From Mr Alan Bartley

Sir, - You report ( News, 21 September) that 50 atheists have taken up the challenge to pray for God to reveal himself to them.

Would not Pascal's wager have been a better challenge - that it is more rational to live as a Christian and live a better life and find there is no God, than to live as an atheist and find that there really was a God, that this life was a probation, and that there really are two alternatives?

Is God under any obligation to answer their prayers, given that he has already given sufficient answer in revealing himself to them in both the Bible and in the wonders of Creation, howsoever created?

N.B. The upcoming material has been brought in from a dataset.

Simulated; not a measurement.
{"formula": "AgAuGa2Se4", "space_group": "I-4", "property": "dielectric response", "method": {"name": "r²SCAN perturbation theory for the field, and r²SCAN+rVV10 finite displacements for the vibrations, at 0 K", "program": "dft", "known_error": "In our tests against measurements, in r²SCAN, electronic permittivities were typically 5% off (81 crystals)."}, "notes": ["The values leave out spin–orbit coupling.", "The remaining notes are on the crystal's structure and ground state.", "r²SCAN+rVV10 puts Cu's and Ag's filled d levels too high, so such a compound's gap is typically 0.6 to 1.1 eV too narrow, and can close."], "caution": "Some of these results are doubtful; see the notes after them.", "structure": {"cell": {"a": 5.934, "c": 11.039}, "sites": [["Ag", "2a", 0, 0, 0], ["Au", "2c", 0, 0.5, 0.25], ["Ga", "2b", 0, 0, 0.5], ["Ga", "2d", 0, 0.5, 0.75], ["Se", "8g", 0.2223, 0.2484, 0.6258]], "relaxed_in": "r²SCAN+rVV10", "starting_structure": "a calculated one from the Open Quantum Materials Database"}, "values": {"static_permittivity": null, "electronic_permittivity": null, "ionic_permittivity": null, "refractive_index": null, "principal_refractive_indices": null, "birefringence": null, "reflectance_below_the_gap": null, "electronic_polarisability_Å3_per_formula_unit": null, "static_permittivity_tensor": null, "electronic_permittivity_tensor": null, "born_charges_e": null, "infrared_active_frequencies_cm-1": null, "permittivity_that_each_adds": null, "other_optical_frequencies_cm-1": null, "highest_polar_longitudinal_frequency_cm-1": null}, "ground_state": {"method": "r²SCAN+rVV10", "program": "dft", "energy_above_hull_meV_per_atom": 54, "magnetic_order": "none"}, "notes_on_the_results": {"notes": ["The numbers that follow are only as calculated, and are too unsure to count as results. In r²SCAN+rVV10 the least direct gap is only 0.25 eV, under our limit of 0.3 eV, below which the response to a field may not be converged.", "Electronic permittivity ε∞, with the ions held: 9.94 in the plane of a and b and 10.24 along c, with a mean of 10.04. Well below the gap and above the vibrations, the mean gives a refractive index of 3.169, and the birefringence is 0.047, with the higher index for a field along c. The least direct gap is only 0.25 eV in r²SCAN+rVV10, whose gaps are usually too narrow, so the electronic permittivity and the figures that grow with it may be too large. In our tests r²SCAN's ε∞ was 7% above measurement in GaAs, but 29% in Cu₂O, whose band edge has d states.", "Born charges in e, as means over directions: Ag +1.24, Au +1.69, Ga1 +2.75 (principal values +2.58, +2.58 and +3.10), Ga2 +2.75, Se −2.11 (principal values −3.06, −1.87 and −1.38).", "The static permittivity is too unsure to count as a result. A vibration at Γ is imaginary, at 21i cm⁻¹, so in r²SCAN+rVV10 the crystal would distort, unless zero-point motion or heat holds it. The ions' response holds only at a minimum. From the electrons and the real vibrations alone, the static permittivity would be 13.1 in the plane of a and b and 20.7 along c, with a mean of 15.6. That leaves out a polar vibration that came out imaginary or at zero, so a real crystal's value may be far higher for a field along that vibration's dipole.", "Optical vibrations at Γ, without the longitudinal shift, in cm⁻¹: 21i* (×2), 14*, 54*, 72* (×2), 124* (×2), 142*, 155*, 161* (×2), 165, 179, 204, 237*, 237* (×2), 244*, 244* (×2). Those marked * are infrared-active. The lowest optical vibration's kinetic energy is 47% Au, 24% Ag and 24% Se, and the highest one's 56% Se and 44% Ga. With the field that a long polar wave brings, the highest frequency in any direction is 263 cm⁻¹."]}, "run_times": {"this_property": ["r²SCAN+rVV10 finite-difference Γ-point phonons with their ground state, 2 runs (8 atoms): 2.5 min (200 k-points) and 7.8 min (800 k-points) on 16 vCPUs (Intel Xeon).", "r²SCAN DFPT permittivity and Born charges with their ground state (8 atoms, 200 k-points, further k-points of its own for the field's response): 2.6 min on 16 vCPUs (Intel Xeon).", "Together these used 3.5 vCPU-hours."]}}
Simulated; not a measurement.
{"formula": "Mn3Sb(PO4)6", "space_group": "R3", "property": "magnetic ground state among collinear orders", "method": {"name": "r²SCAN+U (U = 1.7 eV on Mn)", "program": "dft", "known_error": "On oxides and halides with a U in our tests, it told rightly whether a magnet has a net moment or is an antiferromagnet in 158 of 184, missed measured ordered moments by 0.3 μB on average, and gave an order to 10 of 11 that really have none. Its competing phases and elements may have used any of our builds. Put on one zero, their energies agreed within 0.13 meV per atom in nine of ten, but about one magnetic run in fifty ended in another state."}, "notes": ["The moments are spins alone, and a site's is that within a sphere whose radius is about 0.4 of its atom's shortest bond.", "A label such as Mn1 counts that element's sites, in the structure's order.", "The values with spin–orbit coupling rest on a further run, with no atom moved and the spins started along c. All the others leave it out.", "The polarisation is averaged over about 0.1 eV."], "caution": "Some of these results are doubtful; see the notes after them.", "values": {"magnetic_order": "ferrimagnetic", "kind_of_order_is_decided_in_this_method": false, "net_moment_μB_per_formula_unit": 2.0, "magnetisation_T": 0.056, "site_moments_μB": {"Mn1": -2.52, "Mn2": 2.56, "Mn3": 2.62, "O3": -0.08, "O4": -0.04, "O6": -0.06, "O7": -0.06}, "spin_polarisation_at_fermi_level_percent": 94, "whole_band_gap_of_the_insulating_spin_eV": 2.37, "with_spin_orbit": {"sizes_of_spin_moments_μB": {"Mn": 2.57}, "net_spin_moment_μB_per_formula_unit": 2.0}, "without_it_on_the_same_k_points": {"sizes_of_spin_moments_μB": {"Mn": 2.57}, "net_spin_moment_μB_per_formula_unit": 2.0}, "list_of_orders": [{"order": "spins opposed in all of the Mn1–Mn2 pairs at 4.56 Å, all of the Mn2–Mn3 pairs at 4.76 Å and all of the Mn1–Mn2 pairs at 5.40 Å", "energy_meV_per_magnetic_atom": -11.2}, {"order": "spins opposed in none of the Mn1–Mn2 pairs at 4.56 Å, all of the Mn2–Mn3 pairs at 4.76 Å and none of the Mn1–Mn2 pairs at 5.40 Å", "energy_meV_per_magnetic_atom": -11.1}, {"order": "spins opposed in none of the Mn1–Mn2 pairs at 4.56 Å, 2/3 of the Mn2–Mn3 pairs at 4.76 Å and 2/3 of the Mn1–Mn2 pairs at 5.40 Å", "energy_meV_per_magnetic_atom": -5.6}, {"order": "the ground state's order (spins opposed in all of the Mn1–Mn2 pairs at 4.56 Å, none of the Mn2–Mn3 pairs at 4.76 Å and all of the Mn1–Mn2 pairs at 5.40 Å)", "energy_meV_per_magnetic_atom": -4.2}, {"order": "parallel spins", "energy_meV_per_magnetic_atom": 0}]}, "structure": {"cell": {"a": 8.128, "c": 21.679}, "sites": [["Mn", "3a", 0, 0, 0], ["Mn", "3a", 0, 0, 0.2101], ["Mn", "3a", 0, 0, 0.5077], ["Sb", "3a", 0, 0, 0.7183], ["P", "9b", 0.0012, 0.712, 0.6065], ["P", "9b", 0.0065, 0.2852, 0.1103], ["O", "9b", 0.0855, 0.866, 0.2591], ["O", "9b", -0.0331, 0.1716, 0.7727], ["O", "9b", 0.008, 0.1959, 0.0484], ["O", "9b", 0.087, 0.8696, 0.5575], ["O", "9b", 0.1395, 0.679, 0.3359], ["O", "9b", 0.2008, 0.4518, 0.8275], ["O", "9b", 0.1371, 0.6345, 0.6135], ["O", "9b", 0.2069, 0.4452, 0.1243]], "relaxed_in": "r²SCAN+U (U = 1.7 eV on Mn)", "starting_structure": "a calculated one from the Materials Project"}, "ground_state": {"method": "r²SCAN+U", "program": "dft", "energy_above_hull_meV_per_atom": 42}, "notes_on_the_results": {"notes": ["By their coarse meshes of k-points, the list's energies can be several meV off.", "The crystal's relaxation moved far from the starting structure.", "The magnetic order is undecided, since the lowest states are too close to rank with confidence. One of them has a net moment of 4.0 μB per formula unit, and the values are for another. Spins are opposed in all of the Mn1–Mn2 pairs at 4.55 Å and in none of the Mn2–Mn3 pairs at 4.76 Å.", "This is the lowest state found from 26 collinear starts. The list's distances and energies, per Mn, are from rougher runs with fewer k-points, on the structure relaxed from parallel spins. With the two compared states relaxed and with the full k-points, this state lies 5.0 meV per Mn below parallel spins. The order that is lowest in the list has no final run to set against this one, so the pattern of the opposed spins is in doubt. The list leaves out further states, from −5.4 up.", "The starting structure's symmetry leaves electrons in a partly filled degenerate level, so strains that split it were tried too, and led to this state. Parallel spins weren't found with the same distortion, so the small difference between the two may hold more than a coupling of the spins.", "The electrons with a U may settle in several states, and this is the lowest that a search found in this cell.", "The ground state's Fermi level lies less than 0.1 eV below a gap of about 2.1 eV, with 1 hole between them for every 34 atoms. A functional without exact exchange, or a high symmetry, can spread out a carrier that the real crystal traps. It is a half-metal, with its gap in the minority spin. The polarisation's average reaches an edge of that gap, so the polarisation isn't a half-metal's 100% in the other spin, and the crystal may only be near one.", "The crystal comes out as a metal with its U, which suits insulators: a U favours moments, and an order of charges or orbitals that would open a gap can be missed."]}}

As Christians, we have assurance that when we who believe in Christ pray in his name, according to his will, he will hear us, while the unbeliever, and certainly not one not invoking the name of Christ, has no such promises. Can such atheists expect any uncovenanted mercies unless they first comply with the conditions of the gospel offer, that they first repent, with the implication that they accept that they are sinners?

Nevertheless, given that God has promised to answer our prayers when made according to his will, then would it not have made more sense for groups of Christians to pray for these receptive atheists? We have general promises that their salvation is according to his will.

More interestingly, we could perhaps invoke Luther's logic, which may have inspired our Prayer Book service of infant baptism. As godly parents are promised the inclusion of their descendants to many generations, some of these atheists may well be so included. If so, a prayer for their salvation is according to God's will, and, if made in Christ's name by Christ's people, we may hope for their salvation.